■ Goal of the exercise: In full and without alteration, copy the listing.

■ The data:
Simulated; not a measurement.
{"formula": "Tb2OsB6", "space_group": "Pbam", "property": "Mössbauer parameters", "of": {"nucleus": "189Os"}, "method": {"name": "r²SCAN", "program": "our DFT code", "known_error": "In our tests its isomer shifts missed 5 measured ones by 0.18 mm/s on average, of a range of 5.3."}, "notes": ["The parameters are for atoms at rest. They are calculated with harder PAW data than usual. Velocities are for the γ ray of 36.2 keV. The coupling is eQVzz, for the ground level's tabulated quadrupole moment Q of +860 mb (Stone, IAEA, INDC(NDS)-0833, 2021).", "The isomer shift is against a source of ¹⁸⁹Ir, from the density at the nucleus by a straight line that is fitted to the measured shifts of 5 sites. So few sites, none of them in an alloy, make the known error itself unsure, and three of them are complex ions, which we calculated in salts of our own choice. We haven't compared this nucleus's calculated couplings with measured ones. Any hyperfine field from the 4f moments of Tb is left out.", "Spin–orbit coupling is left out, which can move the gradients at and beside Os. In our tests it moved some heavy elements' by next to nothing, and Bi's in Bi₂Se₃ by over half.", "The remaining notes are on the crystal's structure and ground state.", "Tb is calculated as trivalent, with its 4f electrons held in the core, so their moment and levels are left out. Its PAW file is pslibrary's, regenerated with an added f projector that was set by agreement with VASP.", "The ground state's values with spin–orbit coupling are our DFT code's without it, plus the changes that VASP finds in r²SCAN, since our DFT code can't add it with our PAW files that hold 4f electrons in the core."], "structure": {"cell": {"a": 9.18, "b": 11.543, "c": 3.67}, "sites": [["Tb", "4g", 0.0558, 0.1264, 0], ["Tb", "4g", 0.1772, 0.4136, 0], ["Os", "4g", 0.1375, 0.6783, 0], ["B", "4h", 0.0155, 0.2869, 0.5], ["B", "4h", 0.0538, 0.5676, 0.5], ["B", "4h", 0.1129, 0.9686, 0.5], ["B", "4h", 0.1326, 0.8137, 0.5], ["B", "4h", 0.21, 0.2324, 0.5], ["B", "4h", 0.2466, 0.58, 0.5]], "relaxed_in": "r²SCAN", "starting_structure": "a calculated one from the Materials Project"}, "values": {"sites": {"Os": {"isomer_shift_mm_per_s": 0.08}}}, "ground_state": {"method": "r²SCAN", "program": "our DFT code", "energy_above_hull_meV_per_atom": 0, "magnetic_order_without_4f_moments": "none"}, "notes_on_the_results": {"notes": ["By Löwdin's projections, Os's d orbitals hold 6.74 electrons, and dxy + dx²−y² − (dxz + dyz)/2 − dz² is −0.12, with z along the axis of Vzz. These counts move charge from anions to cations, so they compare only between sites with like neighbours, and to about 0.03 electron. A positive imbalance makes Vzz more positive, but uneven p orbitals, which aren't counted, often outweigh it."]}, "run_times": {"this_property": ["Our DFT code, r²SCAN single point with electric field gradients, 2 runs (36 atoms, 800 eV cutoff): 24 s (144 k-points) and 31 s (240 k-points) on 16 vCPUs (AMD EPYC).", "Our DFT code, r²SCAN single point (36 atoms, 240 k-points): 24 s on 16 vCPUs (AMD EPYC).", "Together these used 21 vCPU-minutes."]}}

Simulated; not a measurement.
{"formula": "AsOF", "space_group": "P2_1/c", "property": "band gap", "method": {"name": "HSE06, without phonons or spin–orbit coupling, but for the values that name the coupling", "program": "dft", "known_error": "In our tests on crystals other than halides to which it gave 4 to 6 eV, HSE06 missed 14 measured band gaps by 0.4 eV on average, nearly always too narrow, and 28 edges of absorption by as much, either way."}, "notes": ["HSE06's band edges were sought on its k-mesh, at points where the ground state's bands lie at or near their edges, and where its own levels pointed to a narrower gap. So a place that symmetry doesn't fix is usually taken from those bands, and is only rough.", "Coordinates of k are in the reciprocal axes of the conventional cell."], "caution": "The crystal's structure or ground state is in some doubt; see the notes after the results.", "values": {"band_gap_eV": 5.4, "gap_type": "indirect, but nearly direct", "valence_top_at": "near k = (0.37, 0, 0.07)", "conduction_bottom_at": "near k = (0.25, 0, 0.13)", "least_direct_gap_eV": 5.42, "least_direct_gap_at": "near k = (0.3, 0, 0.12)", "band_gap_with_spin_orbit_eV": 5.4}, "structure": {"cell": {"a": 4.921, "b": 4.515, "c": 9.194, "beta": 111.96}, "sites": [["As", "4e", 0.2406, 0.2188, 0.3123], ["O", "4e", 0.1313, 0.6572, 0.7767], ["F", "4e", 0.246, 0.2273, 0.5069]], "relaxed_in": "r²SCAN+rVV10", "starting_structure": "a calculated one, made by putting other elements into a structure from the Materials Project or the Crystallography Open Database and relaxing it with the learned potential PET-OMat"}, "ground_state": {"method": "r²SCAN+rVV10", "program": "dft", "energy_above_hull_meV_per_atom": 0, "band_gap_eV": 4.5, "magnetic_order": "none"}, "notes_on_the_results": {"notes": ["At their nearest, the two edges' k-points lie 0.16 Å⁻¹ apart.", "Spin–orbit coupling doesn't change the gap in r²SCAN on this structure, and so is taken not to change HSE06's.", "The remaining notes are on the crystal's structure and ground state.", "The crystal's relaxation moved far from the starting structure."]}, "run_times": {"this_property": ["HSE06 single point with band energies (12 atoms, 24 k-points, bands at 5 k-points): 8 s on 16 vCPUs (AMD EPYC).", "r²SCAN single point, 2 runs (12 atoms): 8 s (60 k-points) and 23 s (192 k-points) on 4 vCPUs (Intel Xeon).", "r²SCAN single point with band energies (12 atoms, 60 k-points, bands at 121 k-points): 13 s on 16 vCPUs (Intel Xeon).", "r²SCAN single point with band energies, 2 runs (12 atoms, 60 k-points): 15 s (bands at 26 k-points) and 23 s (bands at 43 k-points) on 4 vCPUs (Intel Xeon).", "r²SCAN+SOC single point with band energies (12 atoms, 60 k-points, with a search for the band edges over many further k-points): 12 s on 16 vCPUs (Intel Xeon).", "Together these used 13 vCPU-minutes.", "Of these, the runs added for a study of the band edges with spin–orbit coupling (methods run: r²SCAN, r²SCAN+SOC) used 11 vCPU-minutes.", "A calculation may also rest on runs that weren't added for it."]}}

■ Solution:
Simulated; not a measurement.
{"formula": "Tb2OsB6", "space_group": "Pbam", "property": "Mössbauer parameters", "of": {"nucleus": "189Os"}, "method": {"name": "r²SCAN", "program": "our DFT code", "known_error": "In our tests its isomer shifts missed 5 measured ones by 0.18 mm/s on average, of a range of 5.3."}, "notes": ["The parameters are for atoms at rest. They are calculated with harder PAW data than usual. Velocities are for the γ ray of 36.2 keV. The coupling is eQVzz, for the ground level's tabulated quadrupole moment Q of +860 mb (Stone, IAEA, INDC(NDS)-0833, 2021).", "The isomer shift is against a source of ¹⁸⁹Ir, from the density at the nucleus by a straight line that is fitted to the measured shifts of 5 sites. So few sites, none of them in an alloy, make the known error itself unsure, and three of them are complex ions, which we calculated in salts of our own choice. We haven't compared this nucleus's calculated couplings with measured ones. Any hyperfine field from the 4f moments of Tb is left out.", "Spin–orbit coupling is left out, which can move the gradients at and beside Os. In our tests it moved some heavy elements' by next to nothing, and Bi's in Bi₂Se₃ by over half.", "The remaining notes are on the crystal's structure and ground state.", "Tb is calculated as trivalent, with its 4f electrons held in the core, so their moment and levels are left out. Its PAW file is pslibrary's, regenerated with an added f projector that was set by agreement with VASP.", "The ground state's values with spin–orbit coupling are our DFT code's without it, plus the changes that VASP finds in r²SCAN, since our DFT code can't add it with our PAW files that hold 4f electrons in the core."], "structure": {"cell": {"a": 9.18, "b": 11.543, "c": 3.67}, "sites": [["Tb", "4g", 0.0558, 0.1264, 0], ["Tb", "4g", 0.1772, 0.4136, 0], ["Os", "4g", 0.1375, 0.6783, 0], ["B", "4h", 0.0155, 0.2869, 0.5], ["B", "4h", 0.0538, 0.5676, 0.5], ["B", "4h", 0.1129, 0.9686, 0.5], ["B", "4h", 0.1326, 0.8137, 0.5], ["B", "4h", 0.21, 0.2324, 0.5], ["B", "4h", 0.2466, 0.58, 0.5]], "relaxed_in": "r²SCAN", "starting_structure": "a calculated one from the Materials Project"}, "values": {"sites": {"Os": {"isomer_shift_mm_per_s": 0.08}}}, "ground_state": {"method": "r²SCAN", "program": "our DFT code", "energy_above_hull_meV_per_atom": 0, "magnetic_order_without_4f_moments": "none"}, "notes_on_the_results": {"notes": ["By Löwdin's projections, Os's d orbitals hold 6.74 electrons, and dxy + dx²−y² − (dxz + dyz)/2 − dz² is −0.12, with z along the axis of Vzz. These counts move charge from anions to cations, so they compare only between sites with like neighbours, and to about 0.03 electron. A positive imbalance makes Vzz more positive, but uneven p orbitals, which aren't counted, often outweigh it."]}, "run_times": {"this_property": ["Our DFT code, r²SCAN single point with electric field gradients, 2 runs (36 atoms, 800 eV cutoff): 24 s (144 k-points) and 31 s (240 k-points) on 16 vCPUs (AMD EPYC).", "Our DFT code, r²SCAN single point (36 atoms, 240 k-points): 24 s on 16 vCPUs (AMD EPYC).", "Together these used 21 vCPU-minutes."]}}

Simulated; not a measurement.
{"formula": "AsOF", "space_group": "P2_1/c", "property": "band gap", "method": {"name": "HSE06, without phonons or spin–orbit coupling, but for the values that name the coupling", "program": "dft", "known_error": "In our tests on crystals other than halides to which it gave 4 to 6 eV, HSE06 missed 14 measured band gaps by 0.4 eV on average, nearly always too narrow, and 28 edges of absorption by as much, either way."}, "notes": ["HSE06's band edges were sought on its k-mesh, at points where the ground state's bands lie at or near their edges, and where its own levels pointed to a narrower gap. So a place that symmetry doesn't fix is usually taken from those bands, and is only rough.", "Coordinates of k are in the reciprocal axes of the conventional cell."], "caution": "The crystal's structure or ground state is in some doubt; see the notes after the results.", "values": {"band_gap_eV": 5.4, "gap_type": "indirect, but nearly direct", "valence_top_at": "near k = (0.37, 0, 0.07)", "conduction_bottom_at": "near k = (0.25, 0, 0.13)", "least_direct_gap_eV": 5.42, "least_direct_gap_at": "near k = (0.3, 0, 0.12)", "band_gap_with_spin_orbit_eV": 5.4}, "structure": {"cell": {"a": 4.921, "b": 4.515, "c": 9.194, "beta": 111.96}, "sites": [["As", "4e", 0.2406, 0.2188, 0.3123], ["O", "4e", 0.1313, 0.6572, 0.7767], ["F", "4e", 0.246, 0.2273, 0.5069]], "relaxed_in": "r²SCAN+rVV10", "starting_structure": "a calculated one, made by putting other elements into a structure from the Materials Project or the Crystallography Open Database and relaxing it with the learned potential PET-OMat"}, "ground_state": {"method": "r²SCAN+rVV10", "program": "dft", "energy_above_hull_meV_per_atom": 0, "band_gap_eV": 4.5, "magnetic_order": "none"}, "notes_on_the_results": {"notes": ["At their nearest, the two edges' k-points lie 0.16 Å⁻¹ apart.", "Spin–orbit coupling doesn't change the gap in r²SCAN on this structure, and so is taken not to change HSE06's.", "The remaining notes are on the crystal's structure and ground state.", "The crystal's relaxation moved far from the starting structure."]}, "run_times": {"this_property": ["HSE06 single point with band energies (12 atoms, 24 k-points, bands at 5 k-points): 8 s on 16 vCPUs (AMD EPYC).", "r²SCAN single point, 2 runs (12 atoms): 8 s (60 k-points) and 23 s (192 k-points) on 4 vCPUs (Intel Xeon).", "r²SCAN single point with band energies (12 atoms, 60 k-points, bands at 121 k-points): 13 s on 16 vCPUs (Intel Xeon).", "r²SCAN single point with band energies, 2 runs (12 atoms, 60 k-points): 15 s (bands at 26 k-points) and 23 s (bands at 43 k-points) on 4 vCPUs (Intel Xeon).", "r²SCAN+SOC single point with band energies (12 atoms, 60 k-points, with a search for the band edges over many further k-points): 12 s on 16 vCPUs (Intel Xeon).", "Together these used 13 vCPU-minutes.", "Of these, the runs added for a study of the band edges with spin–orbit coupling (methods run: r²SCAN, r²SCAN+SOC) used 11 vCPU-minutes.", "A calculation may also rest on runs that weren't added for it."]}}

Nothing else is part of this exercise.